Friday, March 21, 2014

On Reorganizing our Concept of Love

The following is excerpted from a sermon I enjoyed last night (I did, in fact, warn the preacher that he was likely to be transcribed):
“Beloved, let us love one another, for love is from God, and whoever loves has been born of God and knows God. Anyone who does not love does not know God, because God is love.” (1 John 4:7-8)
“God is love,” says the Bible.

We must be careful that we don’t make of that something sentimental or insincere.

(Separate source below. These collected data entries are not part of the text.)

Ga -16.218 -0.256 -0.015
Ga -4.171 -0.086 0.052
Ga -8.314 -0.049 0.055
Ga -12.225 0.328 0.059
Ga -10.294 -3.592 0.167
As -12.405 0.014 2.477
As -8.306 0.001 2.501
In -10.366 -1.219 3.485

One interstitial Ga atom (As24Ga13In12, charge +3), relaxed in r2SCAN+rVV10:
49
Lattice="-8.2931 2.394 -6.7946 -2.0733 -8.3791 -6.7946 -10.3664 1.197 6.7946" pbc="T T T"
As -10.361 -5.977 -11.146
In -10.256 -3.625 -10.098
As -6.207 -3.584 -7.55
As -4.112 -7.21 -7.539
As -14.497 -3.583 -7.484
As -10.392 -3.553 -7.506
As -8.296 0.046 -7.535
Ga -20.686 -4.758 -6.783
Ga -16.556 -4.79 -6.772
Ga -12.427 -4.794 -6.772
Ga -8.36 -4.827 -6.847
Ga -14.499 -1.188 -6.779
Ga -10.338 -1.158 -6.786
Ga -6.206 -3.577 -5.014
As -4.126 -4.796 -4.351
As -10.408 -1.139 -4.364
As -12.411 2.328 -4.367
As -16.528 -4.848 -4.33
As -8.267 -4.77 -4.348
As -12.37 -4.742 -4.343
As -14.501 -1.195 -4.341
As -6.206 -1.173 -4.345
As -18.678 -1.116 -4.332
In -16.607 -2.407 -3.543
In -14.417 -5.968 -3.357
In -12.439 -2.373 -3.355
In -14.49 1.178 -3.355
In -6.207 -6.142 -3.286
In -10.427 -6.02 -3.267
In -8.418 -2.298 -3.283
In -3.998 -2.315 -3.297
In -10.339 1.214 -3.323
In -6.202 1.317 -3.301
As -10.324 -5.961 -0.676
As -12.401 -2.361 -0.743
As -8.278 -2.381 -0.687
As -4.14 -2.394 -0.708
As -14.464 1.213 -0.743
As -10.346 1.208 -0.719
As -6.2 1.157 -0.711
Ga -14.404 -3.636 -0.064
Ga -16.567 0.116 -0.058
Ga -10.352 -3.563 0.02
Ga -12.408 0.018 0.006
Ga -8.292 0.017 0.029
Ga -4.099 0.001 0.005
As -12.361 0.04 2.428
As -8.212 0.037 2.456
In -10.297 -1.123 3.443

One interstitial In atom (As24Ga12In13, charge +3), loosely relaxed in r2SCAN+rVV10:
49
Lattice="-8.2931 2.394 -6.7946 -2.0733 -8.3791 -6.7946 -10.3664 1.197 6.7946" pbc="T T T"
Ga -10.346 -5.973 -13.534
As -10.399 -6.009 -11.103
In -10.21 -3.684 -10.031
As -6.237 -3.601 -7.617
As -4.138 -7.236 -7.51
As -10.412 -3.573 -7.453
As -8.334 0.034 -7.509
As -14.519 -3.599 -7.443
Ga -8.392 -4.844 -6.782
Ga -14.513 -1.199 -6.76
Ga -16.58 -4.81 -6.744
Ga -12.454 -4.815 -6.736
Ga -10.367 -1.173 -6.748
In -6.197 -3.582 -4.996
As -4.052 -4.873 -4.284
As -16.549 -4.843 -4.308
As -12.412 -4.77 -4.31
As -8.357 -4.827 -4.259
As -14.482 -1.183 -4.33
As -10.429 -1.16 -4.328
As -18.688 -1.141 -4.309
As -6.243 -1.079 -4.284
As -12.438 2.32 -4.33
In -16.585 -2.394 -3.577
In -14.46 -5.985 -3.327
In -12.455 -2.402 -3.329
In -4.013 -2.321 -3.264
In -14.522 1.181 -3.328
In -10.381 1.189 -3.283
In -6.215 -6.159 -3.239
In -10.5 -6.07 -3.217
In -8.441 -2.307 -3.24
In -6.217 1.372 -3.237
As -12.423 -2.38 -0.719
As -4.159 -2.403 -0.681
As -14.491 1.2 -0.719
As -10.373 1.19 -0.685
As -6.227 1.15 -0.658
As -10.354 -5.981 -0.634
As -8.302 -2.398 -0.649
Ga -14.411 -3.669 -0.033
Ga -10.379 -3.579 0.049
Ga -12.436 -0.001 0.03
Ga -4.127 -0.014 0.044
Ga -16.602 0.125 -0.031
Ga -8.321 -0.002 0.059
As -12.387 0.028 2.449
As -8.26 0.005 2.485
In -10.339 -1.156 3.469

In in place of one As atom (As23Ga12In13, charge -2), loosely relaxed in r2SCAN+rVV10:
48
Lattice="-8.2931 2.394 -6.7946 -2.0733 -8.3791 -6.7946 -10.3664 1.197 6.7946" pbc="T T T"
As -10.421 -6.017 -11.045
In -10.344 -3.589 -10.171
As -6.16 -3.555 -7.554
As -14.468 -3.587 -7.54
As -10.353 -3.626 -7.537
As -4.196 -7.213 -7.447
As -8.348 -0.028 -7.447
Ga -12.438 -4.788 -6.809
Ga -4.119 -4.793 -6.767
Ga -8.222 -4.747 -6.825
Ga -10.376 -1.256 -6.752
Ga -14.498 -1.187 -6.781
Ga -6.212 -1.169 -6.766
Ga -16.54 -4.753 -6.748
Ga -8.33 2.372 -6.704
As -12.452 -4.801 -4.389
As -8.294 -4.788 -4.415
As -16.519 -4.816 -4.288
As -4.148 -4.788 -4.321
As -14.497 -1.186 -4.333
As -10.387 -1.22 -4.307
As -6.218 -1.197 -4.321
As -18.652 -1.123 -4.289
As -12.466 2.385 -4.306
In -10.367 -5.982 -3.393
In -6.252 -5.972 -3.371
In -16.589 -2.393 -3.395
In -8.295 -2.427 -3.369
In -6.207 1.216 -3.376
In -14.474 -5.995 -3.276
In -12.456 -2.442 -3.328
In -4.142 -2.393 -3.337
In -14.561 1.209 -3.327
In -10.41 1.168 -3.299
In -10.389 -6.002 -0.707
As -12.413 -2.397 -0.693
As -8.27 -2.357 -0.745
As -4.135 -2.387 -0.705
As -14.502 1.223 -0.692
As -10.412 1.169 -0.687
As -6.241 1.226 -0.741
Ga -10.318 -3.572 0.043
Ga -12.496 -0.033 0.036
Ga -8.29 0 -0.013
Ga -4.199 0.021 0.042
As -8.307 -0.001 2.407
As -12.436 0 2.493
In -10.352 -1.157 3.518

In in place of one As atom (As23Ga12In13, charge -1, atomic moments summing to 0.6 μB), relaxed in r2SCAN+rVV10:
48
Lattice="-8.2931 2.394 -6.7946 -2.0733 -8.3791 -6.7946 -10.3664 1.197 6.7946" pbc="T T T"
As -10.39 -5.997 -11.124
In -10.343 -3.598 -10.174
As -4.233 -7.203 -7.469
As -14.436 -3.594 -7.512
As -10.347 -3.632 -7.53
As -6.178 -3.569 -7.518
As -8.356 -0.061 -7.467
Ga -16.508 -4.778 -6.799
Ga -12.403 -4.807 -6.786
Ga -8.243 -4.758 -6.785
Ga -4.123 -4.795 -6.751
Ga -10.393 -1.26 -6.751
Ga -14.499 -1.19 -6.767
Ga -6.217 -1.176 -6.751
As -16.551 -4.796 -4.325
As -12.465 -4.783 -4.341
As -8.275 -4.779 -4.342
As -4.141 -4.785 -4.31
As -18.649 -1.158 -4.32
As -14.509 -1.197 -4.321
As -10.38 -1.213 -4.307
As -6.213 -1.194 -4.31
As -12.461 2.388 -4.311
In -10.377 -5.994 -3.457
In -16.597 -2.4 -3.364
In -6.216 1.221 -3.381
In -14.517 -5.99 -3.299
In -6.218 -5.988 -3.343
In -12.453 -2.407 -3.314
In -8.292 -2.393 -3.341
In -4.135 -2.389 -3.339
In -14.529 1.189 -3.317
In -10.378 1.191 -3.344
In -10.387 -5.995 -0.665
As -12.429 -2.382 -0.689
As -4.142 -2.393 -0.706
As -8.256 -2.326 -0.716
As -14.501 1.199 -0.691
As -10.395 1.18 -0.709
As -6.246 1.237 -0.736
Ga -10.318 -3.527 0.001
Ga -0.092 -0.051 -0.014
Ga -12.481 -0.023 0.031
Ga -8.291 0.04 0.007
Ga -4.214 0.009 0.04
As -12.429 0.007 2.484
As -8.3 -0.026 2.452
In -10.372 -1.194 3.499

Relaxed structures: Pt2CuAl

In Pt2CuAl, every Pt atom was replaced by Co, Ru, Rh or Ir. Each began in the structure of Pt2CuAl, and the atoms and the lattice relaxed within its symmetry.

Pt2CuAl (I4/mmm), relaxed in OFR2 (VASP):
{"group": "I4/mmm", "cell": {"a": 3.981, "c": 6.884}, "sites": [["Al", "2b", 0, 0, 0.5], ["Cu", "2a", 0, 0, 0], ["Pt", "4d", 0, 0.5, 0.25]]}

Co2CuAl (I4/mmm), spin-polarized, relaxed in r2SCAN (our DFT code):
{"group": "I4/mmm", "cell": {"a": 3.641, "c": 7.101}, "sites": [["Al", "2b", 0, 0, 0.5], ["Co", "4d", 0, 0.5, 0.25], ["Cu", "2a", 0, 0, 0]]}

Co2CuAl (I4/mmm), spin-polarized, relaxed in PBEsol (our DFT code):
{"group": "I4/mmm", "cell": {"a": 3.586, "c": 6.974}, "sites": [["Al", "2b", 0, 0, 0.5], ["Co", "4d", 0, 0.5, 0.25], ["Cu", "2a", 0, 0, 0]]}

Co2CuAl (I4/mmm), spin-polarized, relaxed in OFR2 (VASP):
{"group": "I4/mmm", "cell": {"a": 3.559, "c": 7.178}, "sites": [["Al", "2b", 0, 0, 0.5], ["Co", "4d", 0, 0.5, 0.25], ["Cu", "2a", 0, 0, 0]]}

Ru2CuAl (Fm-3m), unstable to distortion according to a learned potential, relaxed in OFR2 (VASP):
{"group": "Fm-3m", "cell": {"a": 5.907}, "sites": [["Al", "4b", 0, 0, 0.5], ["Cu", "4a", 0, 0, 0], ["Ru", "8c", 0.25, 0.25, 0.25]]}

Ru2CuAl (Fm-3m), unstable to distortion according to a learned potential, relaxed in HISS (our DFT code):
{"group": "Fm-3m", "cell": {"a": 5.887}, "sites": [["Al", "4b", 0, 0, 0.5], ["Cu", "4a", 0, 0, 0], ["Ru", "8c", 0.25, 0.25, 0.25]]}

Rh2CuAl (Fm-3m), relaxed in HISS (our DFT code):
{"group": "Fm-3m", "cell": {"a": 5.896}, "sites": [["Al", "4b", 0, 0, 0.5], ["Cu", "4a", 0, 0, 0], ["Rh", "8c", 0.25, 0.25, 0.25]]}

Ir2CuAl (Fm-3m), relaxed in OFR2 (VASP):
{"group": "Fm-3m", "cell": {"a": 5.939}, "sites": [["Al", "4b", 0, 0, 0.5], ["Cu", "4a", 0, 0, 0], ["Ir", "8c", 0.25, 0.25, 0.25]]}

Ir2CuAl (Fm-3m), relaxed in HISS (our DFT code):
{"group": "Fm-3m", "cell": {"a": 5.923}, "sites": [["Al", "4b", 0, 0, 0.5], ["Cu", "4a", 0, 0, 0], ["Ir", "8c", 0.25, 0.25, 0.25]]}

Rh2CuAl (I4/mmm), held on the lattice of Pt2CuAl, relaxed in r2SCAN (our DFT code):
{"group": "I4/mmm", "cell": {"a": 4.006, "c": 6.858}, "sites": [["Al", "2b", 0, 0, 0.5], ["Cu", "2a", 0, 0, 0], ["Rh", "4d", 0, 0.5, 0.25]]}

Rh2CuAl (I4/mmm), held on the lattice of Pt2CuAl, relaxed in PBEsol (our DFT code):
{"group": "I4/mmm", "cell": {"a": 3.976, "c": 6.892}, "sites": [["Al", "2b", 0, 0, 0.5], ["Cu", "2a", 0, 0, 0], ["Rh", "4d", 0, 0.5, 0.25]]}

Rh2CuAl (I4/mmm), held on the lattice of Pt2CuAl, relaxed in OFR2 (VASP):
{"group": "I4/mmm", "cell": {"a": 3.981, "c": 6.884}, "sites": [["Al", "2b", 0, 0, 0.5], ["Cu", "2a", 0, 0, 0], ["Rh", "4d", 0, 0.5, 0.25]]}

Rh2CuAl (I4/mmm), held on the lattice of Pt2CuAl, relaxed in HSE06 (our DFT code):
{"group": "I4/mmm", "cell": {"a": 4.022, "c": 6.81}, "sites": [["Al", "2b", 0, 0, 0.5], ["Cu", "2a", 0, 0, 0], ["Rh", "4d", 0, 0.5, 0.25]]}

Rh2CuAl (I4/mmm), held on the lattice of Pt2CuAl, relaxed in HISS (our DFT code):
{"group": "I4/mmm", "cell": {"a": 4.011, "c": 6.79}, "sites": [["Al", "2b", 0, 0, 0.5], ["Cu", "2a", 0, 0, 0], ["Rh", "4d", 0, 0.5, 0.25]]}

God is love, but in our society today, many people believe love is god.

And there’s a difference.

If I were putting on my English teacher hat, I might say, “In this sentence, the word ‘God’ is the subject of the sentence, and ‘love’ is a quality being predicated of him.

‘Love’ is not the subject, and ‘God’ is not some sort of secondary feature attributed to the quality of love.

I say that because there are many people who, in a well-intended but sentimental way, think that when they feel love for something — for a person or situation, when their feelings are stirred within them, when they become emotional — that because it’s love, that in itself must cleanse every motive and make whatever is being loved good.

The Bible doesn’t say that. The Bible says a lot about love, but some of it is about human love. And what it says about human love should remind us that just because we love something doesn’t mean that’s a good thing. Doesn’t John himself say that men “loved the darkness rather than the light”? There are others that loved “the wages of unrighteousness”.

We can love a great many things, but not everything that we aim our love at is something that we ought to love.

If we want to love rightly, what we have to realize is that God is love, and whatever conception we have of love must come not from ourselves, but from our knowledge of him. To truly love is to love what God loves and to love it as God loves it.

Human love must always be judged by divine love.

Our concept of love needs to be reorganized so that we love the right kinds of things.